Checking a data conforms to a list of rules
I’m interested in understanding if there is a common technique/pattern for checking data in a database conforms to a set of rules. I’m interested, perhaps, in running a service/job each night that churns through the data and raises exceptions to rules. I would quite like the system to be dynamic, i.e. it’s quite easy to define new rules.
A very simple example could be:
Customer Cash% A 50 B 25 C 30
Rule: Tell me all customers that have
< 50% cash.
I’m not really coupled to a particular tool or idea, however our expertise are C#, XML and Sql Server. All our data is in SQL SERVER Databases.

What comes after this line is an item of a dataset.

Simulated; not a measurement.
{"formula": "Er4YAl15", "space_group": "R-3m", "property": "phonon spectrum", "method": {"name": "harmonic phonons by finite displacements in r²SCAN", "program": "Our DFT code for the forces and phonopy 4.13 for the interpolation, with our own scripts for the force constants and sums", "known_error": "In our tests on crystals that r²SCAN makes metals without moments, the entropy at 298 K was typically 2% from the measured one and at worst 13% too low (13 crystals), the highest optical frequency at Γ, without any longitudinal shift, typically 4% and at worst 14% (14), and the zone's boundary wasn't tested."}, "notes": ["The force constants are from frozen waves at 4 distinct wavevectors, on a superlattice that is at least 12 Å across.", "The electrons are smeared by 0.15 eV, which weakens any anomaly that comes from the Fermi surface.", "The sums over the modes are given whether or not the crystal survives to each temperature, and leave out anharmonicity, thermal expansion and the electrons' part.", "The sums also lack the part of the 4f electrons that are held in the core.", "The k-points can move a metal's low modes far: in our tests a denser mesh raised one by half in one metal, and made a large imaginary one real in another.", "An instability that the Fermi surface causes between the calculated wavevectors could be missed, as could a weak one to a uniform strain.", "The Debye temperature is that of a Debye spectrum with the same mean frequency, and can lie far from the usual one, which rests on the sound waves.", "The dispersion's lines are in the reciprocal axes of the conventional cell, and run from Γ up to the wave that doubles the primitive cell. A point with * is interpolated, which is least sure for the lowest branches, and can make a real mode imaginary.", "Wavevectors q are in the reciprocal axes of the conventional cell.", "Our tests of these vibrations against measurement had no crystal with a partly filled 4f shell in the core.", "The remaining notes are on the crystal's structure and ground state.", "Er is calculated as trivalent, with its 4f electrons held in the core, so their moment and levels are left out. Its PAW file is pslibrary's, regenerated with an added f projector that was set by agreement with VASP."], "values": {"has_imaginary_modes": false, "highest_frequency_cm-1": 316, "optical_frequencies_at_gamma_cm-1": [88, 88, 96, 96, 107, 107, 111, 115, 126, 126, 126, 138, 140, 140, 157, 157, 172, 172, 172, 188, 199, 211, 211, 222, 222, 231, 231, 236, 239, 239, 241, 241, 251, 251, 259, 261, 261, 263, 263, 263, 274, 274, 274, 281, 281, 281, 281, 288, 297, 303, 303, 304, 304, 307, 307, 311, 311], "frequencies_at_zone_boundary_cm-1": {"q = (0, 0, 3/2)": [52, 52, 53, 53, 75, 78, 106, 106, 107, 109, 109, 123, 123, 124, 137, 143, 143, 158, 158, 170, 170, 172, 186, 207, 212, 212, 221, 221, 232, 232, 238, 239, 239, 239, 246, 248, 253, 255, 259, 262, 262, 263, 263, 274, 274, 279, 280, 280, 282, 282, 285, 301, 303, 303, 305, 305, 305, 306, 310, 310], "q = (0, 1/2, 1)": [84, 88, 96, 102, 104, 105, 106, 109, 122, 124, 126, 130, 135, 138, 153, 155, 160, 162, 168, 170, 180, 184, 187, 192, 206, 207, 217, 221, 222, 229, 233, 234, 236, 239, 249, 250, 250, 258, 259, 259, 262, 266, 270, 270, 271, 275, 280, 283, 285, 285, 286, 292, 292, 295, 302, 303, 305, 307, 315, 316], "q = (1/2, 0, 1/2)": [91, 92, 93, 99, 104, 107, 107, 112, 114, 122, 127, 131, 134, 138, 153, 154, 159, 165, 170, 171, 178, 185, 190, 192, 206, 208, 217, 222, 222, 228, 231, 238, 239, 240, 247, 250, 254, 255, 255, 259, 262, 266, 267, 270, 272, 274, 279, 282, 284, 288, 288, 290, 292, 294, 302, 303, 305, 308, 315, 315]}, "dispersion_cm-1": {"(ζ, 0, 0)": {"ζ = 0": [0, 0, 0, 88, 88, 96, 96, 107, 107, 111, 115, 126, 126, 126, 138, 140, 140, 157, 157, 172, 172, 172, 188, 199, 211, 211, 222, 222, 231, 231, 236, 239, 239, 241, 241, 251, 251, 259, 261, 261, 263, 263, 263, 274, 274, 274, 281, 281, 281, 281, 288, 297, 303, 303, 304, 304, 307, 307, 311, 311], "ζ = 3/4*": [64, 65, 79, 80, 95, 106, 106, 110, 111, 114, 119, 122, 130, 133, 141, 146, 151, 160, 166, 171, 172, 178, 183, 202, 209, 214, 218, 219, 229, 232, 234, 237, 237, 243, 246, 250, 253, 254, 259, 261, 263, 264, 267, 272, 274, 278, 279, 280, 284, 284, 286, 292, 298, 299, 304, 304, 305, 310, 310, 312], "ζ = 3/2": [84, 88, 96, 102, 104, 105, 106, 109, 122, 124, 126, 130, 135, 138, 153, 155, 160, 162, 168, 170, 180, 184, 187, 192, 206, 207, 217, 221, 222, 229, 233, 234, 236, 239, 249, 250, 250, 258, 259, 259, 262, 266, 270, 270, 271, 275, 280, 283, 285, 285, 286, 292, 292, 295, 302, 303, 305, 307, 315, 316]}, "(ζ, ζ, 0)": {"ζ = 0": [0, 0, 0, 88, 88, 96, 96, 107, 107, 111, 115, 126, 126, 126, 138, 140, 140, 157, 157, 172, 172, 172, 188, 199, 211, 211, 222, 222, 231, 231, 236, 239, 239, 241, 241, 251, 251, 259, 261, 261, 263, 263, 263, 274, 274, 274, 281, 281, 281, 281, 288, 297, 303, 303, 304, 304, 307, 307, 311, 311], "ζ = 1/3*": [80, 97, 105, 107, 109, 114, 115, 116, 118, 120, 121, 125, 127, 151, 157, 158, 161, 162, 167, 170, 170, 187, 189, 189, 208, 212, 214, 222, 223, 231, 235, 235, 239, 241, 250, 250, 253, 255, 257, 257, 264, 264, 267, 270, 272, 279, 279, 280, 283, 285, 287, 290, 291, 292, 301, 302, 306, 306, 316, 316], "ζ = 1/2": [84, 88, 96, 102, 104, 105, 106, 109, 122, 124, 126, 130, 135, 138, 153, 155, 160, 162, 168, 170, 180, 184, 187, 192, 206, 207, 217, 221, 222, 229, 233, 234, 236, 239, 249, 250, 250, 258, 259, 259, 262, 266, 270, 270, 271, 275, 280, 283, 285, 285, 286, 292, 292, 295, 302, 303, 305, 307, 315, 316]}, "(0, 0, ζ)": {"ζ = 0": [0, 0, 0, 88, 88, 96, 96, 107, 107, 111, 115, 126, 126, 126, 138, 140, 140, 157, 157, 172, 172, 172, 188, 199, 211, 211, 222, 222, 231, 231, 236, 239, 239, 241, 241, 251, 251, 259, 261, 261, 263, 263, 263, 274, 274, 274, 281, 281, 281, 281, 288, 297, 303, 303, 304, 304, 307, 307, 311, 311], "ζ = 3/4*": [27, 27, 40, 74, 74, 103, 103, 104, 108, 108, 110, 124, 125, 125, 138, 141, 141, 157, 157, 171, 171, 172, 187, 203, 212, 212, 221, 221, 232, 232, 237, 239, 239, 239, 244, 250, 252, 259, 259, 262, 262, 262, 262, 275, 275, 276, 280, 280, 283, 283, 287, 299, 303, 303, 304, 304, 306, 307, 311, 311], "ζ = 3/2": [52, 52, 53, 53, 75, 78, 106, 106, 107, 109, 109, 123, 123, 124, 137, 143, 143, 158, 158, 170, 170, 172, 186, 207, 212, 212, 221, 221, 232, 232, 238, 239, 239, 239, 246, 248, 253, 255, 259, 262, 262, 263, 263, 274, 274, 279, 280, 280, 282, 282, 285, 301, 303, 303, 305, 305, 305, 306, 310, 310]}}, "density_of_states": {"bin_width_cm-1": 20, "percent_of_modes": [0, 0, 1, 2, 4, 10, 6, 5, 8, 4, 6, 10, 10, 13, 12, 10]}, "mean_frequency_cm-1": 212, "mean_frequency_by_element_cm-1": {"Er": 125, "Y": 168, "Al": 239}, "debye_temperature_of_the_mean_frequency_K": 407, "widest_gap_cm-1": 0, "zero_point_energy_meV_per_atom": 39.5, "vibrational_free_energy_meV_per_atom": {"50 K": 39, "100 K": 37, "200 K": 23, "298 K": 0, "600 K": -114, "1000 K": -325}, "vibrational_entropy_J_per_K_mol_atoms": {"50 K": 1.6, "100 K": 7.1, "200 K": 18.7, "298 K": 27.4, "600 K": 43.9, "1000 K": 56.5}, "isochoric_heat_capacity_J_per_K_mol_atoms": {"50 K": 4.1, "100 K": 12.5, "200 K": 20.3, "298 K": 22.7, "600 K": 24.4, "1000 K": 24.7}, "isochoric_specific_heat_at_298_K_J_per_g_K": 0.39, "mean_on_site_force_constant_N_per_m": {"Er": 180, "Y": 169, "Al": 96}, "rms_displacement_along_one_axis_at_298_K_Å": {"Er": 0.064, "Y": 0.069, "Al": 0.084}, "rms_displacement_along_one_axis_at_0_K_Å": {"Er": 0.03, "Y": 0.036, "Al": 0.054}, "rms_displacement_by_axis_at_298_K_Å": {"Er": {"c": 0.063, "perpendicular to c": 0.064}, "Y": {"c": 0.082, "perpendicular to c": 0.062}, "Al": {"c": 0.082, "perpendicular to c": 0.086}}}, "structure": {"cell": {"a": 6.048, "c": 35.625}, "sites": [["Er", "6c", 0, 0, 0.1311], ["Er", "6c", 0, 0, 0.4001], ["Y", "3a", 0, 0, 0], ["Al", "9e", 0.5, 0, 0], ["Al", "18h", 0.1492, 0.8508, 0.7332], ["Al", "18h", 0.1639, 0.8361, 0.1998]], "relaxed_in": "r²SCAN", "starting_structure": "a calculated one from the Materials Project"}, "ground_state": {"method": "r²SCAN", "program": "our DFT code", "energy_above_hull_meV_per_atom": 3, "magnetic_order_without_4f_moments": "none"}, "notes_on_the_results": {"notes": ["The zone's boundary is listed only where a wave doubles the cell. The softest mode there has 69% of its kinetic energy on Er and 31% on Al, and moves the atoms mostly perpendicular to c.", "The spectrum has no gap wider than 6 cm⁻¹."]}, "run_times": {"this_property": ["Our DFT code, r²SCAN single point, 64 runs: from 24 s (20 atoms, 256 k-points) to 5.9 min (40 atoms, 128 k-points) on 16 vCPUs, summing to 1.8 h.", "phonopy, phonon spectrum and thermal properties from given force constants (20 atoms): 1 s on 4 vCPUs (AMD EPYC).", "phonopy, phonon density of states from given force constants (20 atoms): 1 s on 4 vCPUs (AMD EPYC).", "phonopy, phonon dispersion from given force constants (20 atoms): 1 s on 4 vCPUs (AMD EPYC).", "Together these used 29 vCPU-hours."]}}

If there isn’t anything I will go back to looking at a custom rule defining system, currently my idea is based around rules defined in XML (for the dynamic aspect) and a Windows Service process data against the rules.
EDIT: I should say that this could get complex, whereby I would like to check a bunch of tables and their data against a “Model” to see whether a particular object is following rules. For example there might be a “Model” customer and you want to check how many customers don’t follow the model rules, e.g. Cash, Last Payment, Nationality etc.
EDIT: Following on from a couple of comments, I fully understand that “invalid” data should be prevented from been entered in the first place. My scenario deals with the fact that the data may be perfectly valid, however it might not follow “house rules”, things that don’t follow the rules might then need to be justified.
5 Solutions collect form web for “Checking a data conforms to a list of rules”
As it isn’t mentioned yet, I’d suggest you’d take a look at the data mining capabilities of SQLServer. One of them is the abbility to highlight exceptions in your data.
Take a look at this Highlight Exceptions Video Tutorial to get you started.
Create a script of SQL statements, with one statement being equal to a single rule. In your example, your statement might be:
INSERT INTO EXCEPTION (RULE_NAME, DETAIL) VALUES ("CASH_LEVEL_LOW", SELECT CUSTOMER_ID FROM CUSTOMER WHERE CUSTOMER.CASH < 50);
I’m not up-to-date on the syntax, but you should be able to get the gist of the idea from here. It would insert into another table one record per violation, with sufficient data so that you could locate the record easily.
Your best bet might be to create a maintenance plan in SQL Server, with one step in the plan for each rule. Each rule would check the data and insert into an exception table if it found any nonconforming rules. This would allow for you to leverage the tools provided by SQL Server and maintain fairly easy maintenance of the rules themselves (adding, removing, and reordering).
I would quite like the system to be dynamic, i.e. it’s quite easy to define new rules.
You already have such a system; it is your database. In particular, check constraints serve to prevent invalid data from being entered at all.
For a case like your example — where you want to allow the value but flag it — write a view, and have a client application issue an error if the view has any rows.
Here’s an example:
create view low_on_cash as select * from table where “Cash%” < 50 ;
In the client, you’d raise an error if
“select count(*) from low_on_cash” didn’t return 0;
If you established a convention that all such views were named with a prefix, e.g., “error_report”, your client could select all such view names from the systables for the database in one query, then iterate that list by calling
"select count(*) from " + viewname; logging an error for any that returned more than zero rows.
Since this would be data-driven, adding a new error report would consist of nothing more than creating a view with the proper name prefix; you’d not have to recompile the client.
The additional advantage is that adding any rule engine would require learning its Domain Specific Language for writing rules, training new staff on it, and even then inevitably there would be corner cases the rules didn’t easily cover. Your coders already know SQL, and it’s based on a 17 year old ANSI Standard based on 20 earler years of use, so most of the corner cases have been ironed out of the language.
Personally I don’t allow data to be entered in my database that doesn’t follow the business rules. That is what check constraints, unique indexes, and triggers are for.